Although Zach will age-out of Cadets once he turns 18, he will then be eligible to join the Army Reserves.

Reservists enjoy all the benefits of being part of the ADF, but the program works around the rest of your life rather than being your main career.

Zach and some of his mates also have a long-term dream to set up an automotive business, offering everything from bodywork to engine maintenance.

He’s had plenty of hands-on experience working with cars—more about that later—but hopes to gain industry qualifications that will broaden his options.

Zach is presently working part-time at KFC in Eaglehawk and has been there for over two years.

As someone who learns best through hands-on experience, being able to select practical subjects meant he was looking forward to starting Year 11 last year at BSSC.

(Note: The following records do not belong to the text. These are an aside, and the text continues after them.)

Cl2 O8 Pb3 V2 (P2/c); r²SCAN+rVV10; magnetic moment per atom 0.00 μ_B/atom
NaNbB2O6 (P21); DFT (r2SCAN); magnetic moment per atom 0.00 μ_B/atom
UCu4Si2 (Cmmm); DFT (r2SCAN); magnetic moment per atom 0.00 μ_B/atom
Ba1 Li1 Pt1 Sr1 (F-43m); DFT (r2SCAN); magnetic moment per atom 0.00 μ_B/atom
NaGeSiH (P3m1); DFT (r2SCAN); magnetic moment per atom 0.00 μ_B/atom
hafnium oxysulfide (P2_13); r²SCAN+rVV10; magnetic moment per atom 0.00 μ_B/atom
fluorite-type lead difluoride; DFT (r2SCAN); magnetic moment per atom 0.00 μ_B/atom
AuThNTe (P4/nmm); r²SCAN+rVV10; magnetic moment per atom 0.00 μ_B/atom
Ag3 Bi2 K3 (R-3m); r²SCAN+rVV10; magnetic moment per atom 0.00 μ_B/atom
Al1 Ba1 Si1 (P6_3/mmc); DFT (PBE); magnetic moment per atom 0.00 μ_B/atom
As2 Rh1 Ru1 (Pmn2_1); DFT (r2SCAN); magnetic moment per atom 0.00 μ_B/atom
CaCuBi (P63/mmc); DFT (PBE); magnetic moment per atom 0.00 μ_B/atom
PbSb2F12 (Pa-3); r²SCAN+rVV10; magnetic moment per atom 0.00 μ_B/atom
Ac1 Ba1 Tl2 (Fm-3m); r²SCAN+rVV10; magnetic moment per atom 0.00 μ_B/atom
KBaP7 (P21/m); r²SCAN+rVV10; magnetic moment per atom 0.00 μ_B/atom
Ca2 Ga1 O6 Ta1 (P2_1/c); DFT (r2SCAN); magnetic moment per atom 0.00 μ_B/atom
P1 Pt6 Sn2 (P-62m); DFT (r2SCAN); magnetic moment per atom 0.00 μ_B/atom
Cu2 Li1 P2 Y1 (P-3m1); DFT (r2SCAN); magnetic moment per atom 0.00 μ_B/atom
Co3 Ni6 S8 (R-3m); DFT (PBE); magnetic moment per atom 0.07 μ_B/atom
alpha-MgH2 (P42/mnm); DFT (r2SCAN); magnetic moment per atom 0.00 μ_B/atom
Ba1 O2 Pb1 (Pbcm); r²SCAN+rVV10; magnetic moment per atom 0.00 μ_B/atom
TlOCl (Pmmn); HSE06+D3; magnetic moment per atom 0.00 μ_B/atom
Br1 Ni2 Y2 (P6_3/mmc); DFT (PBEsol); magnetic moment per atom 0.00 μ_B/atom
Br1 Ga1 Y1 (P-3m1); r²SCAN+rVV10; magnetic moment per atom 0.00 μ_B/atom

DFT results

According to HSE06, indium incorporated on the cadmium sublattice (In_Cd) in ordered Cd0.2Zn0.8Te (space group Cm) (1 in 5) has a theoretical energy gap between occupied and unoccupied states of 0.000 eV.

Calculated properties

Compound & Space group & Case & Functional & Remark & Result \\
\hline
OH/CoSi(100), Co/Si-terminated surface & - & 1.17 nm² cell & rev-vdW-DF2 & not checked against measurements; the surface itself rearranges & mean reaction energy per adsorbate for forming the adlayer from H2O(g) and H2(g), at 6.8 nm⁻² -0.71 eV; mean reaction energy per adsorbate for forming the adlayer from H2O(g) and H2(g), at 8.5 nm⁻² -0.66 eV; mean reaction energy per adsorbate for forming the adlayer from H2O(g) and H2(g), at 13.7 nm⁻² -0.46 eV \\
gaseous TaCl3I & - & name: trichloroiodotantalum & r2SCAN-D4//ωB97X-D3(BJ) & not checked against measurements; probably a little low, as the bonds to iodine come out too short & vertical EA 1.66 eV; vertical detachment energy (VDE) of the anion 2.22 eV \\
SiH3SiH2 adsorbed on Si-terminated C54-TiSi2(111) precovered with 4.4 CH3CH(CH3)O per nm² & - & 1.36 nm² cell & rev-vdW-DF2 & the surface itself rearranges; the layer rearranges into a higher form than its reference, and a lower one may exist; an adsorbed state may be short-lived; the layer has a lower arrangement that the search missed; the search may have missed a lower arrangement of the layer & shortest adsorbate-surface Si-Si bond length 2.40 angstrom; intra-adsorbate Si–H bond length 1.50 angstrom; Si–Si bond length in the adsorbate 2.38 angstrom \\
gas-phase reaction SiH3(NHiPr) → SiH4 + HN=CMe2 & - & - & ωB97M(2)//PBE0-D3(BJ) & not checked against measurements & single-step enthalpy barrier at 298 K 306.9 kJ/mol \\
mixed-dimer (2×4) reconstruction of clean GaP(001) & - & reaction Zn(CH3)2(g) → ZnCH3* + CH3* (dissociative adsorption; ZnCH3 goes to the P atom and CH3 to the Ga atom) at the two atoms of one dimer (bare Ga and bare P), 2.36 nm² cell & RPBE//r2SCAN+rVV10 & not checked against measurements & E_ads of the unreacted molecule (negative = bound) 0.24 eV; product energy referenced to the separated reactants -0.76 eV \\
B2 NiAl & Pm-3m, No. 221 & Cd-for-Al substitution & r2SCAN & not checked against measurements & one third of the trace of the isotropic elastic dipole tensor, Tr(P)/3 (positive if the defect expands the lattice) 6.9 eV \\
the gas-phase reaction AlH2(CH3) → AlH(CH3) + H & - & - & a collision-limit estimate on CCSD(T)//PBE0-D3(BJ) with Lindemann falloff & not checked against measurements & log10 of an upper bound on the rate constant in s⁻¹ at 300 °C, in 100 Pa of N2 -16.1 \\
hydroxyl-covered monoclinic HfO2(-111) with OH densities of 2.3 nm⁻² (terminal) and 2.3 nm⁻² (bridging) & - & C atom (bonded to O and 2 C, and to O of the surface) of intact adsorbed acetone, coverage 0.76 per nm² & r2SCAN ΔSCF on r2SCAN+rVV10 geometries & its lab check passed, but had no case like this; a bond of the surface opens & E_B(C 1s) (adsorbate-free surface E_vac = 0, calibrated to one experimental line) 293.18 eV \\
Ta2MnFe in P4/mmm, (110) face, 4.3 Å film
functional: PBEsol+SOC
remark: doubtful: it includes the strain energy of another functional's geometry
specific surface energy: 2.8 J/m^2

ZrRhCuIn in F-43m, (110) face, 4.5 Å film
functional: HSE06 hybrid DFT
remark: doubtful: it includes the strain energy of another functional's geometry
specific surface energy: 1.6 J/m^2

[DFT-r2SCAN] Ta4W [C2/m]: avg. NN distance at the Ta site (8 neighbors) = 2.844 angstrom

crystal & space group & functional & magnetic moment [Bohr magnetons per atom] \\
\hline
Fe$_{2}$O$_{9}$Sr$_{3}$Zr & P4/mmm & r²SCAN & 0.5 \\
FeIn$_{3}$Mn$_{2}$ & P4/mmm & GGA-PBEsol & 0.4 \\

Simulation summary

Within r2SCAN, Ta2Ru3Al in P4/mmm is found to have a heat of formation of -0.6 eV per atom.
DFT results

We ran PBE0 on MgAl2O4 spinel and found that its C33 is 284 GPa, its C44 is 154 GPa and its C66 is 154 GPa. When it is measured, the C44 is 153 GPa (spinel, single crystal).

We ran PBE+D3 on cubic CdF2 and found that its C33 is 170 GPa, its C44 is 18.6 GPa and its C66 is 18.6 GPa. When it is measured, the C44 is 21.7 GPa (fluorite, single crystal, 300 K, ultrasonic).

We ran SCAN on diamond-cubic Ge (space group Fd-3m) and found that its C33 is 125 GPa, its C44 is 66.8 GPa and its C66 is 66.8 GPa. As measured, it has a C44 of 67.1 GPa (single crystal, 298 K).

When BaMgF4 (space group Cmc21) is calculated with PBE0, the C33 is 99.5 GPa, the C44 is 22.1 GPa and the C66 is 31.0 GPa.

When scheelite-type PbMoO4 is calculated with LAK, the C33 is 97.2 GPa, the C44 is 27.3 GPa and the C66 is 37.6 GPa. In the lab, it shows a C33 of 92 GPa (ultrasound velocities), a C44 of 26.7 GPa (wulfenite, 298 K) and a C66 of 33.7 GPa (single crystal).

We ran DFT (PBE) on TiP-type MoC and found that its C33 is 475 GPa, its C44 is 165 GPa and its C66 is 177 GPa.

When AlSb (space group F-43m) is calculated with HSE06 hybrid DFT, the C33 is 87.1 GPa, the C44 is 41.8 GPa and the C66 is 41.8 GPa. Measurements on it find a C44 of 41.55 GPa (sphalerite, 300 K, ultrasonic wave propagation).

When Cr2GaC (space group P63/mmc) is calculated with DFT-LDA, the C33 is 393 GPa, the C44 is 156 GPa and the C66 is 138 GPa.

“This college really was the only choice for me.”

It’s turned out to be an excellent choice. Zach says BSSC tech subjects are excellent, and the freedom students are given is his favourite aspect of the college.

“My teachers are amazing, helpful and understanding—I have never had anything like it at any other school and I often recommend this college to others.”

Zach is pleased BSSC has allowed him to complete an unscored VCE which will still give him a certificate valued by many employers.

“Even if you don’t want a scored VCE, it’s so worth finishing Year 12.”

VET Auto, Systems Engineering, Competition Vehicles, Maths and English, are Zach’s subjects this year.

“The hardest subject for me is English. My brain goes to a shambles and I usually only study English when I’m at school and my tutor and English teacher are around.

“In contrast, I’m pretty much ahead in all my other subjects.”

Zach’s standard approach to his homework is to do something really active to get his energy levels up before his sits down and, with music playing, knocks over in one sitting whatever needs attention.

“Mum supports me so much too. She also often knows just how to explain homework to me when I can’t work something out.”

His family have been supportive in many other ways too and Zach is grateful for their role in all aspects of his life.

“If I could go back and give my twelve-year-old self some advice, I’d say, ‘Work harder in English so you won’t have to struggle so much later in school. Read more. Practice your writing’.”

Having effective methods to de-stress is essential for most people. For Zach it’s online car racing that gives him a complete break.

Zach and his dad share numerous interests. His dad was involved with Cadets and is into cars and online car racing too.

Zach has also been into speedway racing until recently when his Ford Falcon EB sustained damage he expects will take a lot of time and money to repair.

“My Pa raced speedway when he was younger,” he says. “He got me into it.”

Car racing is an expensive sport. Zach estimates it can be $10,000 a year to maintain a speedway car. Even racing tyres are unbelievably expensive, and teams might only use them for a couple of races.

Given this reality, Zach is aware it’s partly his family’s financial situation that has allowed him to pursue this passion and he is very thankful about this.

Professional supercar racing driver, Jamie Whincup, is someone Zach admires. Whincup has raced in—and often won—the most prestigious competitions across Australia.

Meanwhile online racing sees Zach currently competing for Top 3 in the world in pro-late-model car racing. But even 19th in the world—his current position—is not a bad effort either!